Just after the new year, the girls quite taking bottles cold turkey. One day, they just decided they were done. They still nurse when they’re with me, but their need for mama milk when I’m away has passed. I was however, left with a freezer full of stored milk that I hated to see go to waste. I was unable to donate it to a milk bank, as it was all pumped after Z and R turned one, so I held on to it and kept and ear out for local mamas in need.
Little by little, my milk stash went out to mamas and babies in need of a little extra help. It’s been such a blessing to be able to help. From the beginning, I had an epic over supply of milk (contrary to what many would have you believe, it actually a fairly common “problem” among moms of multiples), so I pumped and stashed away gallons of milk in my freezer. It was a wonderful thing to be able to have that resource for my girls. When the time came that they were ready to leave that need behind, my first thought was to pay it forward to other moms who were struggling to pump enough for their little ones.

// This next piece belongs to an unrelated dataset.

DFT results

Calculations on Ag3GeF6 (Pnnm) with r2SCAN meta-GGA yield a bulk resistivity times mean free path along the axis where the product is largest of 49.1 ×10⁻¹⁶ Ω m². With r2SCAN+rVV10, we obtain for Ba$_{6}$S$_{2}$I$_{3}$Br (C2/m, No. 12) a bulk resistivity times mean free path along the axis where the product is largest of 37.9 ×10⁻¹⁶ Ω m². With r2SCAN meta-GGA, we obtain for TiMnSn (P6$_{3}$/mmc, No. 194) a bulk resistivity times mean free path along the axis where the product is largest of 17.7 ×10⁻¹⁶ Ω m² and a transport spin polarisation of 34 %. With r2SCAN meta-GGA, we obtain for La$_{2}$Ni$_{9}$Al$_{16}$ (Immm, No. 71) a bulk resistivity times mean free path along the axis where the product is largest of 47.5 ×10⁻¹⁶ Ω m². With r2SCAN meta-GGA, we obtain for CuSc$_{5}$S$_{4}$ (C2/m, No. 12) a bulk resistivity times mean free path along the axis where the product is largest of 32.8 ×10⁻¹⁶ Ω m². With r2SCAN meta-GGA, we obtain for VMo$_{15}$ (Cmmm, No. 65) a bulk resistivity times mean free path along the axis where the product is largest of 7.54 ×10⁻¹⁶ Ω m². With r2SCAN meta-GGA, we obtain for Ca$_{2}$MgAu$_{3}$Ge$_{4}$ (P$\bar{4}$m2, No. 115) a bulk resistivity times mean free path along the axis where the product is largest of 31.3 ×10⁻¹⁶ Ω m². Calculations on MgHfPd$_{2}$Cu$_{2}$Al$_{2}$ (P$\bar{4}$m2, No. 115) with r2SCAN meta-GGA yield a bulk resistivity times mean free path along the axis where the product is largest of 15.4 ×10⁻¹⁶ Ω m². Calculations on BaMg$_{5}$In$_{7}$ (Imm2, No. 44) with r2SCAN meta-GGA yield a bulk resistivity times mean free path along the axis where the product is largest of 19.8 ×10⁻¹⁶ Ω m². With r2SCAN+rVV10, we obtain for SbAs$_{2}$Se$_{6}$ (C2/c, No. 15) a bulk resistivity times mean free path along the axis where the product is largest of 91.1 ×10⁻¹⁶ Ω m². Calculations on MgMn$_{3}$Ru$_{3}$As$_{4}$ (P$\bar{6}$m2, No. 187) with r2SCAN meta-GGA yield a bulk resistivity times mean free path along the axis where the product is largest of 45.4 ×10⁻¹⁶ Ω m² and a transport spin polarisation of 1 %. Calculations on ZrCo$_{6}$Al$_{5}$ (Cmmm, No. 65) with r2SCAN meta-GGA yield a bulk resistivity times mean free path along the axis where the product is largest of 51.9 ×10⁻¹⁶ Ω m². Calculations on LaYZr$_{2}$ (P4mm, No. 99) with r2SCAN meta-GGA yield a bulk resistivity times mean free path along the axis where the product is largest of 21.8 ×10⁻¹⁶ Ω m². Calculations on Er5Ru19P12 (P-62m) with r2SCAN meta-GGA yield a bulk resistivity times mean free path along the axis where the product is largest of 67.6 ×10⁻¹⁶ Ω m². Calculations on WNi$_{3}$Rh (P2$_{1}$/m, No. 11) with r2SCAN meta-GGA yield a bulk resistivity times mean free path along the axis where the product is largest of 26.8 ×10⁻¹⁶ Ω m². With r2SCAN meta-GGA, we obtain for Fe$_{3}$Ir$_{3}$Si$_{2}$ (R3m, No. 160) a bulk resistivity times mean free path along the axis where the product is largest of 24.3 ×10⁻¹⁶ Ω m² and a transport spin polarisation of 87 %.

Today was a bittersweet day for me though. This morning, I met up at a local children’s store to deliver the last 26 oz. of milk from my freezer. I was so happy to be able to help that sweet mom and baby, but it was also the closing of a chapter for me. I am no longer a pumping mom. My babies are toddlers, and no longer require me to keep a stash of milk for them. That part of their lives and mine has passed. As grateful as I am to be done (because pumping is hard work!), and to have been able to share my milk with those in need, it was still with a tiny pang of sadness and nostalgia that I handed over that last bag of milk today.
Pumping milk for my girls and for sharing has been such a sweet blessing in my life, and I am deeply grateful to have had this experience it. I am happy and excited to move forward, but I will most certainly miss this sweet experience.